5. Matters Pertaining to the ATT Secretariat. There is no working group or public consultative process on the Secretariat. But it is likely that an effort will be made at CSP4 to expand the size of the Secretariat. This demand will likely be justified by the purported need to assist nations in meeting the treaty’s reporting requirements. Given the fact that, as of March 8, only 40 percent of the states assessed had paid their treaty dues, and that the Secretariat is projected to run out of money in December 2018, it would be ridiculous to expand its size.REF

What the U.S. Should Do

Mitigate the ATT’s Risks by “Unsigning” the Treaty. No matter what the U.S. does, other democratic nations will slowly change their import and export policies as a result of the ATT and will seek to restrict investment in U.S. firms that they deem have exported arms in violation of the ATT’s purported norms. But the effect of the ATT on the U.S. would only be magnified if the U.S. remains a treaty signatory. As long as it does so, the U.S. is under an obligation to apply the ATT’s evolving standards to its own policies and practices. Over time, this obligation would have an effect. For that reason, the best way to mitigate the malign effects of the treaty is for the U.S. to “unsign” the treaty by notifying the Treaty Depository—the Secretary-General of the United Nations—that the U.S. does not intend to ratify the Arms Trade Treaty, and that it does not consider itself bound by the treaty.REF

Recognize the Links Between the U.N.’s PoA and the ATT. On June 18–29, 2018, the Third Review Conference (RevCon3) of the U.N.’s Programme of Action to Prevent, Combat, and Eradicate the Illicit Trade in Small Arms and Light Weapons in All Its Aspects (PoA) will be held in New York City. RevCon3 is the subject of a separate paper published simultaneously with this one.REF The U.S. needs to be aware that it cannot take a position at RevCon3 without considering the effect this will have on CSP4.

Because the ATT is legally binding, whereas the PoA is merely a political instrument, it is in the U.S. interest to avoid pushing issues from the PoA to the ATT, and it is thus in the interest of the U.S. for RevCon3 to reach a consensus outcome—but only if that consensus outcome, embodied in an agreed outcome document, is one that the U.S. can fully support.

Attend CSP4 as an Observer State and Send a Strong U.S. Delegation. The ATT, like the U.N.’s other instruments on conventional arms, will likely sink into irrelevance in time. But it will never go away. The U.S. therefore needs to keep an eye on it by attending CSP4 and future CSPs as an observer state. It might be argued that the U.S. will have less influence as an observer than as a treaty signatory and, to some extent, this is correct. But because it has not ratified the ATT, the U.S. would not have a vote at CSP4 in any case.

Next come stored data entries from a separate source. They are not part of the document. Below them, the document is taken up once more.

Simulation summary

| Compound | Symmetry | Method | Formation energy [eV per atom] |
|---|---|---|---|
| HfTaB4 | #71 | rev-vdW-DF2 | -0.92 |
| Ir2SnGeSe8 | #2 | r²SCAN+D3(BJ) | -0.34 |
| Bi4Te4SeS | #10 | r²SCAN+D3(BJ) | -0.35 |
| IrPd2Al4 | #65 | rev-vdW-DF2 | -0.80 |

VSe (space group P6₃/mmc, hexagonal), (112̄0) surface, 5.5 Å thick layer
functional: PBE
remark: not the ground state
surface energy: 0.72 J/m2

NbTiB₂ (space group Amm2, orthorhombic), Ti-site Mg, 1 out of 7
functional: r2SCAN
density of states within about 0.4 eV of the Fermi level: 0.369 states/eV per atom

Bi₂Te₂S (space group R3̄m, rhombohedral), 2D form, number of layers: 1
functional: PBE0@PBE
ionization energy: 6.13 eV

Sn₂GePb (space group P3m1, trigonal), (112̄0) surface, 9.2 Å thick layer
functional: PET-OMat-S (machine-learned potential)
surface energy: 0.32 J/m2

Mn2AlB2 MAB phase (space group Cmmm), (100) surface, 7.2 Å film
functional: PBEsol
surface energy: 3.55 J/m2

ordered Sn₀.₂₅Ge₀.₇₅ (space group R3m, rhombohedral)
functional: r2SCAN
density of states within about 0.4 eV of the Fermi level: 0.051 states/eV per atom

AlY₂Si₂ (space group C2/m, monoclinic), neutral Si vacancy defect, 35-atom supercell, referenced to the pure elements
functional: r2SCAN
defect formation energy: 1.93 eV

tetragonal SnP, (110) surface, 5.4 Å thick layer
functional: PBEsol
surface energy: 0.48 J/m2

wurtzite CdSe, (101̄0) surface, 14.9 Å thick layer
functional: PBEsol
calculated band gap: 1.00 eV
expt.: bulk CdSe (α, P63mc): band gap = 1.74 eV (298 K)

InSnPBr (space group R3m), neutral Sn-on-P antisite, 28-atom cell
functional: PBEsol
mean outward shift of the defect site's first shell of neighbours: 0.164 Å
largest shift of a host atom: 0.305 Å

LuCl₃ (space group C2/m, monoclinic)
functional: r2SCAN
remark: doubtful: it includes the strain energy of another functional's geometry
energy of formation: -2.57 eV/atom
expt.: formation enthalpy = -226 kcal/mol (298 K, critical evaluation of experiments)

Moreover, the U.S. will always have substantial influence in any discussion of conventional arms exports merely because it is a major arms exporter and importer and at the center of most of the world’s democratic alliances. Fundamentally, the advantage of being a treaty signatory—which gives the U.S. some power to prevent the treaty from getting even worse—is more than outweighed by the fact that, as a signatory, the treaty is binding on the U.S. A bad treaty that is binding on the U.S. is worse for the U.S. than an even worse treaty that the U.S. has not signed and therefore is not binding on the U.S.

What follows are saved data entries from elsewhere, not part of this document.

Crystal & Case & Method & Remark & Result \\
\hline
a free-standing (001) film of 6 cation layers cut from polar orthorhombic (Pca21) HfO2 & polar axis c, with 2 × (OH⁻ added on the positive face and H⁺ added on the negative face) per 26 Å² cell, faces named by its polarization as cut & r2SCAN+rVV10 & not checked against measurements; the film left that phase as it relaxed, and what it became depends on the search & vertical distance from cation layer 1 to cation layer 2, counted from the surface with positive bound charge 2.578 angstrom; vertical distance from cation layer 2 to cation layer 3, counted from the surface with positive bound charge 2.595 angstrom; vertical distance from cation layer 3 to cation layer 4, counted from the surface with positive bound charge 2.594 angstrom; vertical distance from cation layer 4 to cation layer 5, counted from the surface with positive bound charge 2.595 angstrom; vertical distance from cation layer 5 to cation layer 6, counted from the surface with positive bound charge 2.578 angstrom \\
free-standing (010) slab of nonpolar orthorhombic (Pbcn) ZrO2 with 8 cation layers & Miller indices referred to a 5.0 × 5.6 × 5.2 Å cell, clean surface & r2SCAN+rVV10 & not checked against measurements; the Pbcn crystal isn't quite a minimum; the film left that phase as it relaxed, and what it became depends on the search & mean interplanar spacing of cation planes 1 and 2 over both film surfaces, indexed from each surface inwards 2.662 angstrom; mean interplanar spacing of cation planes 2 and 3 over both film surfaces, indexed from each surface inwards 2.651 angstrom; mean interplanar spacing of cation planes 3 and 4 over both film surfaces, indexed from each surface inwards 2.640 angstrom; mean interplanar spacing of cation planes 4 and 5 over both film surfaces, indexed from each surface inwards 2.637 angstrom \\
free-standing (111)-cut slab of Pbca TiO2 (brookite) containing 2 layers of metal atoms & Miller indices referred to a 9.2 × 5.4 × 5.1 Å cell, clean surface & r2SCAN+rVV10 & not checked against measurements & vertical distance from cation layer 1 to cation layer 2, counted from the face where the vacuum level is higher 3.409 angstrom \\
a free-standing (110) film of 8 cation layers cut from cubic (fluorite, Fm-3m) CeO2 & with 2 × (O replaced by 2 F) on each face per 42 Å² cell & r2SCAN+rVV10 & not checked against measurements & mean interplanar spacing of cation planes 1 and 2 over both film surfaces, indexed from each surface inwards 1.937 angstrom; mean interplanar spacing of cation planes 2 and 3 over both film surfaces, indexed from each surface inwards 1.906 angstrom; mean interplanar spacing of cation planes 3 and 4 over both film surfaces, indexed from each surface inwards 1.926 angstrom; mean interplanar spacing of cation planes 4 and 5 over both film surfaces, indexed from each surface inwards 1.913 angstrom \\
free-standing (101) slab of tetragonal (P42/nmc) Hf0.5Zr0.5O2 with 5 cation layers & orientation given in the axes of a 3.6 × 3.6 × 5.2 Å cell, Hf planes alternating with Zr planes, 4 H2O per surface, in-plane cell area 45 Å² & r2SCAN+rVV10 & not checked against measurements; it may have no barrier to the lower form; sensitive to the arrangement of H; only metastable & vertical distance from cation layer 1 to cation layer 2, counted from the face where the vacuum level is higher 2.978 angstrom; vertical distance from cation layer 2 to cation layer 3, counted from the face where the vacuum level is higher 2.958 angstrom; vertical distance from cation layer 3 to cation layer 4, counted from the face where the vacuum level is higher 2.957 angstrom; vertical distance from cation layer 4 to cation layer 5, counted from the face where the vacuum level is higher 2.978 angstrom \\
free-standing wurtzite (P6_3mc) ZnO(10-10) slab with 6 cation layers & cell: 2×1, cell area: 34 Å², HF uptake: 3 per face per cell & r2SCAN+rVV10 & not checked against measurements & mean interplanar spacing of cation planes 1 and 2 over both film surfaces, indexed from each surface inwards 2.857 angstrom; mean interplanar spacing of cation planes 2 and 3 over both film surfaces, indexed from each surface inwards 2.804 angstrom; mean interplanar spacing of cation planes 3 and 4 over both film surfaces, indexed from each surface inwards 2.800 angstrom \\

It would be a false economy for the U.S. to attend CSP4—or any international meeting on small arms—without bringing its most experienced technical advisers. One of the U.S.’s comparative advantages in this realm is that, unlike most nations, it has experts who know what they are talking about. Leaving them at home would be an act of folly that would create a serious risk that U.S. diplomats would support measures that they do not understand.

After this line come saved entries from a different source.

DFT results

HgSnSe in P3m1 by HSE06 + spin-orbit coupling -> thermopower S (undoped, T = 300 K) -16 μV K⁻¹, thermopower S (undoped, T = 600 K) -27 μV K⁻¹, thermopower S (undoped, T = 900 K) -34 μV K⁻¹
Cu2HgSeSnTe3 in Cm, no. 8 by HSE06 + spin-orbit coupling -> zero-doping Seebeck coefficient at 300 K in the third most conductive principal direction -170 μV K⁻¹, zero-doping Seebeck coefficient at 600 K in the third most conductive principal direction -130 μV K⁻¹, zero-doping Seebeck coefficient at 900 K in the third most conductive principal direction -105 μV K⁻¹
Ba2LaO8TaZn2 in P4/mmm, no. 123 by HSE06 + spin-orbit coupling -> thermopower S (undoped, T = 600 K) -308 μV K⁻¹, thermopower S (undoped, T = 900 K) -197 μV K⁻¹
SnTe4Zr in Cmc21, no. 36 by r2SCAN + spin-orbit coupling (remark: The undoped crystal's own electrons and holes change the coefficient by 10 μV/K or more up to 10¹⁹ per cm³ at 600 K and up to 10²⁰ at 900 K, and the second set's often at heavier doping and lower temperature too. Those values hang on the gap, and on giving electrons and holes the same relaxation time. r2SCAN usually makes a gap too narrow. HSE06 gives these bands a gap of 0.50 eV) -> intrinsic Seebeck coefficient along the c axis at 300 K 275 μV K⁻¹, intrinsic Seebeck coefficient along the c axis at 600 K 164 μV K⁻¹, intrinsic Seebeck coefficient along the c axis at 900 K 124 μV K⁻¹
Hg3MgTe4 in P-43m, no. 215 by r2SCAN + spin-orbit coupling (remark: The undoped crystal's own electrons and holes change the coefficient by 10 μV/K or more up to 10¹⁸ per cm³ at 300 K, up to 10¹⁹ at 600 K and up to 10¹⁹ at 900 K, and the second set's often at heavier doping and lower temperature too. Those values, of which some even have their sign reversed, hang on the gap, and on giving electrons and holes the same relaxation time. r2SCAN usually makes a gap too narrow. HSE06 gives these bands a gap of 0.48 eV) -> thermopower S (undoped, T = 300 K) -214 μV K⁻¹, thermopower S (undoped, T = 600 K) -122 μV K⁻¹, thermopower S (undoped, T = 900 K) -94 μV K⁻¹
AsBiSe3 in P21/m, no. 11 by r2SCAN + spin-orbit coupling (remark: The undoped crystal's own electrons and holes change the coefficient by 10 μV/K or more up to 10¹⁸ per cm³ at 300 K, up to 10¹⁹ at 600 K and up to 10²⁰ at 900 K, and the second set's often at heavier doping and lower temperature too. Those values hang on the gap, and on giving electrons and holes the same relaxation time. r2SCAN usually makes a gap too narrow. HSE06 gives these bands a gap of 0.30 eV) -> zero-doping Seebeck coefficient at 300 K in the third most conductive principal direction -24 μV K⁻¹, zero-doping Seebeck coefficient at 600 K in the third most conductive principal direction -87 μV K⁻¹, zero-doping Seebeck coefficient at 900 K in the third most conductive principal direction -45 μV K⁻¹
SrMg2BiSb in P3m1 by r2SCAN + spin-orbit coupling (remark: The undoped crystal's own electrons and holes change the coefficient by 10 μV/K or more up to 10¹⁸ per cm³ at 900 K, and the second set's often at heavier doping and lower temperature too. Those values hang on the gap, and on giving electrons and holes the same relaxation time. r2SCAN usually makes a gap too narrow. HSE06 gives these bands a gap of 0.86 eV) -> intrinsic Seebeck coefficient along the a axis at 600 K -189 μV K⁻¹, intrinsic Seebeck coefficient along the a axis at 900 K -181 μV K⁻¹, intrinsic Seebeck coefficient along the c axis at 600 K 390 μV K⁻¹, intrinsic Seebeck coefficient along the c axis at 900 K 291 μV K⁻¹
Cd2HgTe3 in Cc, no. 9 by r2SCAN + spin-orbit coupling (remark: The undoped crystal's own electrons and holes change the coefficient by 10 μV/K or more up to 10¹⁸ per cm³ at 600 K and up to 10¹⁹ at 900 K, and the second set's often at heavier doping and lower temperature too. Those values, of which some even have their sign reversed, hang on the gap, and on giving electrons and holes the same relaxation time. r2SCAN usually makes a gap too narrow. HSE06 gives these bands a gap of 0.72 eV) -> undoped thermopower at 300 K with ∇T along the direction of best electrical conduction -506 μV K⁻¹, undoped thermopower at 600 K with ∇T along the direction of best electrical conduction -247 μV K⁻¹, undoped thermopower at 900 K with ∇T along the direction of best electrical conduction -165 μV K⁻¹, thermopower S at 300 K (undoped, direction of second-highest electrical conductivity) -506 μV K⁻¹, thermopower S at 600 K (undoped, direction of second-highest electrical conductivity) -246 μV K⁻¹, thermopower S at 900 K (undoped, direction of second-highest electrical conductivity) -163 μV K⁻¹
AsCuNa2 in Cmcm, no. 63 by r2SCAN + spin-orbit coupling (remark: The undoped crystal's own electrons and holes change the coefficient by 10 μV/K or more up to 10¹⁹ per cm³ at 900 K, and the second set's often at heavier doping and lower temperature too. Those values hang on the gap, and on giving electrons and holes the same relaxation time. r2SCAN usually makes a gap too narrow. HSE06 gives these bands a gap of 1.27 eV) -> thermopower S (undoped, T = 600 K) -320 μV K⁻¹, thermopower S (undoped, T = 900 K) -254 μV K⁻¹
Ga2Se4Zn in P-42m, no. 111 by r2SCAN + spin-orbit coupling -> thermopower S (undoped, T = 900 K) -588 μV K⁻¹
C40 Si2W by r2SCAN + spin-orbit coupling (remark: The undoped crystal's own electrons and holes change the coefficient by 10 μV/K or more up to 10¹⁹ per cm³ at 300 K, up to 10²⁰ at 600 K and up to 10²⁰ at 900 K, and the second set's often at heavier doping and lower temperature too. Those values, of which some even have their sign reversed, hang on the gap, and on giving electrons and holes the same relaxation time. HSE06 gives these bands a gap of 0.41 eV) -> thermopower S (undoped, T = 300 K) -17 μV K⁻¹, thermopower S (undoped, T = 600 K) -11 μV K⁻¹, thermopower S (undoped, T = 900 K) 6 μV K⁻¹
Na2PtS2 in Cmc21, no. 36 by r2SCAN + spin-orbit coupling (remark: The undoped crystal's own electrons and holes change the coefficient by 10 μV/K or more up to 10¹⁸ per cm³ at 900 K, and the second set's often at heavier doping and lower temperature too. Those values hang on the gap, and on giving electrons and holes the same relaxation time. r2SCAN usually makes a gap too narrow. HSE06 gives these bands a gap of 2.26 eV) -> intrinsic Seebeck coefficient along the a axis at 900 K -417 μV K⁻¹, Seebeck tensor component Sbb at 900 K without doping -41 μV K⁻¹, intrinsic Seebeck coefficient along the c axis at 900 K -354 μV K⁻¹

Oppose Any Expansion of the ATT or Its Secretariat. CSP4 is most likely to focus on defining—and in the process expanding—treaty implementation and treaty reporting. A push to expand the size and duties of the Secretariat is also probable. The U.S. must resolutely oppose all of these steps. It must do this both at CSP4 and by monitoring and being active in its preparatory process.

CSP4 is particularly important because, in late 2020—in other words, for practical purposes, at the CSP to be held in 2021—the ATT will open for amendments. The CSPs to be held in and after 2019 are likely to focus on campaigning for and drawing up those amendments. CSP4 is likely to be the last CSP that devotes most of its time to the treaty as it currently exists, instead of looking forward to the treaty the activists hope to procure. It is therefore particularly important that the U.S. work before and at CSP4 to prevent this already bad treaty from becoming worse, because any changes made in 2018 will form the foundation for amendments in the future.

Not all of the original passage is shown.